Tuesday, September 04, 2007

Sir, You're Not in the Navy Anymore

Funny thing about going from Vice Admiral to Congressman is that in Congress, your staff is only your yeomen for certain hours of the day; not all the time.

Someone didn't pass that on to Freshman Democrat from Pennsylvania, Joe Sestak, as he's seen thirteen staffers "jump ship" if you may.
Freshman Rep. Joe Sestak (D-Pa.), a retired three-star Navy admiral, has fast developed a reputation for being a temperamental and demanding boss. Thirteen staffers have quit this year, say former aides citing public records.

Sestak’s reputation as a difficult manager, which hounded him in the Navy, has followed him to Congress. The Navy Times reported in 2005 that Sestak was relieved from his last post as deputy chief of Naval operations because of “poor command climate.”

Now, in running his congressional office, Sestak has imported a measure of military toughness; he is battling a “misguided” culture in Washington, said William Walsh, Sestak’s district director.

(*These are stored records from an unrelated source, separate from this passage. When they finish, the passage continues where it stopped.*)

# Neural-network predictions for real and hypothetical materials (not calculations)

interface between V2Ga5 and AlN(10-10); ML-DFT (r2SCAN); interface energy E_int: 2.17 J m⁻²
interface between TiNi and AlGaSb2(001); ML-DFT (r2SCAN); interface energy E_int: 0.48 J m⁻²
Rh2Si on AlGaAs2(110); ML-DFT (r2SCAN); interface energy E_int: 0.85 J m⁻²
interface between RuZn3 and Si(001); ML-DFT (r2SCAN); interface energy E_int: 0.66 J m⁻²
interface between Hf5Si3 and 4H-SiC(000-1); ML-DFT (r2SCAN); interface energy E_int: 1.82 J m⁻²
interface between Sm and ZnSe(110); ML-DFT (r2SCAN); interface energy E_int: -3.59 J m⁻²
interface between TiZn3 and Si(111); ML-DFT (r2SCAN); interface energy E_int: 0.55 J m⁻²
interface between Mg and AlAs(001); ML-DFT (r2SCAN); interface energy E_int: 0.09 J m⁻²
interface between HfSn and 3C-SiC(110); ML-DFT (r2SCAN); interface energy E_int: 1.56 J m⁻²
interface between W2B and Si(001), with interfacial Cl; ML-DFT (r2SCAN); interface energy E_int: 1.61 J m⁻²
NiSb2 on Si(001); ML-DFT (r2SCAN); interface energy E_int: 0.70 J m⁻²
CaSi on AlN(000-1); ML-DFT (r2SCAN); interface energy E_int: 1.65 J m⁻²
NiSi on InAlAs2(110); ML-DFT (r2SCAN); interface energy E_int: 1.25 J m⁻²
interface between LaGa2 and CdTe(001); ML-DFT (r2SCAN); interface energy E_int: -0.36 J m⁻²
interface between TiSi and diamond(001); ML-DFT (r2SCAN); interface energy E_int: 3.35 J m⁻²
interface between VRh and InAlAs2(110); ML-DFT (r2SCAN); interface energy E_int: 0.46 J m⁻²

Within ML-r²SCAN, the (0001) surface of ScCo5 (P6/mmm) is found to have a surface energy σ of 2.29 J m⁻². Within ML-r2SCAN+rVV10, ordered CaTe<sub>0.75</sub>S<sub>0.25</sub> (P4/mmm) is found to have a bulk modulus K of 45.2 GPa. BaTiO3/Ba0.5Pb0.5TiO3 on Ba0.5Ca0.5HfO3(001) was studied in an ML model of a dielectric-dependent hybrid + SOC (remark: this method failed a lab check), where its VBO (BaTiO<sub>3</sub> relative to Ba<sub>0.5</sub>Pb<sub>0.5</sub>TiO<sub>3</sub>) equals -0.37 eV. Within ML-r²SCAN, platinum diarsenide (Pbca) is found to have a static k value of 26.8.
Estimates, from a fitted model

ML-estimated bandgap [eV]
Bi2Sr3S4O2 is 1.5
cubic CaLiH3 (Pm-3m) is 3.8
Co5ZnTbO10 is 1.6
CoNa5SiO6 is 2.3
Na4Pb0.94Sr0.06O4 is 2.4
Ge(SO3)2 is 5.8
MnS0.4Se1.6 is 1.6
K6Re2HgO11 is 3.0
Lu0.995Hf0.005PO4 is 8.7
La2SmNa3O6 is 5.0
RuSi2 is 0.8
Mg2Si0.2Ge0.8O4 is 6.4
Li6.6PS4.2O1.05Cl0.4 is 4.3
BaScSn4N7 is 2.1
InNb0.94Ta0.06O4 is 4.3
orthorhombic Ca3MoP3.2N0.8 (Pmn2_1) is 1.2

Aides are expected to work seven days a week, including holidays, often 14 hours each day, going for months without a day off. These are very long hours even by Capitol Hill standards.

After more than nine years on Capitol Hill and only six months as chief of staff, Brian Branton announced on Aug. 17 that he would be leaving Sestak to become vice president for congressional affairs at USA Funds, a nonprofit corporation that guarantees student loans. Sestak also has seen three press secretaries come and go.

In Sestak’s district office in Media, Pa., staffers are expected to work from 8 a.m. to 8 p.m., during the week and part of the day on Saturday. One aide manages the office on Sundays, Walsh said.

Some aides have also bristled at their boss’s temper. At a markup in the House Education and Labor Committee this year, Sestak dressed down a legislative assistant in a manner that got the attention of other lawmakers and aides.

But Sestak does not attribute staff resignations to problems of his own making. “Some had other opportunities, some were not the perfect fit,” he said when asked about the 13 departures, adding, “I have had wonderful people working for me. I have asked a lot of my staff.”
Staff changes occur all the time up on the Hill. Some get jobs on K Street that pay three times what their Hill job pays. Some get offers to work on campaigns and head there. But thirteen staffers in eight months?

That's a statement on management style.